● **How to complete this task**: Go through the entries below and pick out every line with "along".

● **Record set**:
First-principles data

With GGA-PBE, we obtain for orthorhombic KCu2VSe4 in Ama2 (-1% (100) biaxial strain) a distance from Se to its farthest first-shell neighbor of 2.424 Å and an out-of-plane strain normal to (100) of 0.748 %.
Calculations on BiSbTe3 in Immm with r²SCAN yield an average volume per atom of 33 A^3/atom.
With MACE-MPA-0+D3(BJ) (machine-learned potential), we obtain for rhombohedral InAl3O6 in R3 (remark: without LO-TO splitting) a maximum zone-center phonon frequency (no LO-TO splitting) of 713 cm^-1.
With r²SCAN, we obtain for trigonal Zr2SSe3 in P3m1 (remark: doubtful) an electronic DOS in a window of about ±0.2 eV centered on the Fermi energy of 0.110 states/eV per atom.
Calculations on orthorhombic CsSrBr3 in Pnma (uniaxially strained by -0.75% along [010]) with GGA-PBEsol yield an average volume per atom of 39 A^3/atom.
Calculations on cubic Sr2ZrTiO6 in Fm-3m with GGA-PBEsol yield an electron effective mass of 0.57 m0.
Calculations on orthorhombic Pb4CGe3 in Amm2 with LDA yield a ΔEf of 0.6 eV/atom.
Calculations on tetragonal BiGaAl2Sb4 in P-4m2 with GGA-PBE yield a ΔEf of 0.0 eV/atom.
With GGA-PBE, we obtain for tetragonal K2FI in P4/mmm (under 1 GPa pressure) a computed band-gap energy of 2.5 eV.
Calculations on Ruddlesden–Popper Li2SrNb2O7 in I4/mmm (+2% (001) biaxial strain) with GGA-PBE yield an out-of-plane strain normal to (001) of -2.512 %.
With GGA-PBE, we obtain for NbIrGe in Pnma an average volume per atom of 16 A^3/atom. In the lab, it shows a volume of 15.52 Å³/atom (diffraction).
Calculations on orthorhombic Mg3Cd3Zn2O8 in Pmm2 (-1.5% (001) biaxial strain) with GGA-PBE yield an electron effective mass of 0.19 m0.
Calculations on tetragonal Cs2BaPbCl6 in P4/mmm with GGA-PBE yield a ΔEf of -1.9 eV/atom.
With GGA-PBEsol, we obtain for Li4Ti2PbSiO10 in P-4m2 (on the lattice of Li4Ti2SiGeO10) a computed band-gap energy of 2.2 eV.
With GGA-PBEsol, we obtain for orthorhombic W2MoSi6 in C222 (uniaxially strained by +4.5% along [100]) an average volume per atom of 14 A^3/atom.
With r2SCAN+rVV10, we obtain for tetragonal MnNiAg2 in P4/mmm an electronic DOS in a window of about ±0.2 eV centered on the Fermi energy of 0.453 states/eV per atom, an average band velocity magnitude at EF of 4.525 10⁵ m/s, a spin polarization around the Fermi energy of -36.34 % and a largest atomic spin magnetic moment of 4.032 μ_B.
With GGA-PBEsol, we obtain for tetragonal LiZnPS4 in I-4 (-4.5% (001) biaxial strain) an εs of 8.
Calculations on Mg2SnSiO6 in Cm with rigid-ion Morse (force field) (remark: doubtful: it relaxed to a cell whose proportions differ from the given one's by over 8%; without LO-TO splitting) yield a maximum zone-center phonon frequency (no LO-TO splitting) of 862 cm^-1.
With GGA-PBEsol, we obtain for tetragonal BaCaW2O8 in I-4 (under 15 GPa pressure) an average volume per atom of 13 A^3/atom.
With LDA, we obtain for LaNi2Ge2 in I4/mmm (at 8 GPa) an average volume per atom of 16 A^3/atom.
With SevenNet-0 (machine-learned potential), we obtain for rhombohedral AlBNSb in R3m an average volume per atom of 14 A^3/atom.
Calculations on tetragonal Ti2Sn3O10 in P42/mnm with r²SCAN yield an electron effective mass of 1.00 m0.
Calculations on PtCu in P4/mmm (at 3 GPa) with GGA-PBEsol yield an average volume per atom of 13 A^3/atom.
Calculations on rhombohedral CdI2 in R-3m with PBE+D3(BJ) yield an average volume per atom of 36 A^3/atom. Measurements on CdI2 (P3m1) find a volume of 35.47 Å³/atom (diffraction).
With HSE06, we obtain for cubic GaP in F-43m (using the InP cell parameters) a computed minimum direct energy gap of 0.494 eV. When unstrained GaP (phase not stated) is measured, the smallest direct gap is 2.77 eV (4 K).
Calculations on SiGeO4 in P63mc with GGA-PBEsol (remark: doubtful) yield an a-axis lattice constant of 5.475 Å and a unit-cell parameter c of 8.935 Å.
Calculations on tetragonal SiO2 in I41/amd with LDA yield an average volume per atom of 8 A^3/atom. Experiment gives SiO2 (P3121) a volume of 12.58 Å³/atom (diffraction).
With GGA-PBE, we obtain for Ta2Nb3P5 in R-3m a ρ of 8.124 g cm⁻³, an average nearest-neighbor distance of 2.523 Å, an a-axis lattice constant of 3.584 Å, a unit-cell parameter c of 43.86 Å and a mean P-site bond distance (CN = 6) of 2.533 Å.
Calculations on cubic MgZnGa4O8 in F-43m (-2.4% (110) biaxial strain) with GGA-PBE yield an E(ε) − E(0) of 12.89 meV per atom and an average in-plane stress (tensile positive) of -7.801 GPa.
Calculations on rhombohedral ScAlO3 in R3c with PET-OMAD-S (machine-learned potential) yield an average volume per atom of 10 A^3/atom. Measurements on ScAlO3 (Pnma) find a volume of 9.30 Å³/atom (diffraction).
Calculations on rhombohedral Mg2CdZn3O6 in R3 (uniaxial [0001] strain of +2.4%, laterally clamped) with HSE03 yield a computed minimum direct energy gap of 2.613 eV.
With PBE+D3(BJ), we obtain for ZrSSe in P2/m a ΔEf of -1.5 eV/atom.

● **Result of the task**:
Calculations on orthorhombic CsSrBr3 in Pnma (uniaxially strained by -0.75% along [010]) with GGA-PBEsol yield an average volume per atom of 39 A^3/atom.
With GGA-PBEsol, we obtain for orthorhombic W2MoSi6 in C222 (uniaxially strained by +4.5% along [100]) an average volume per atom of 14 A^3/atom.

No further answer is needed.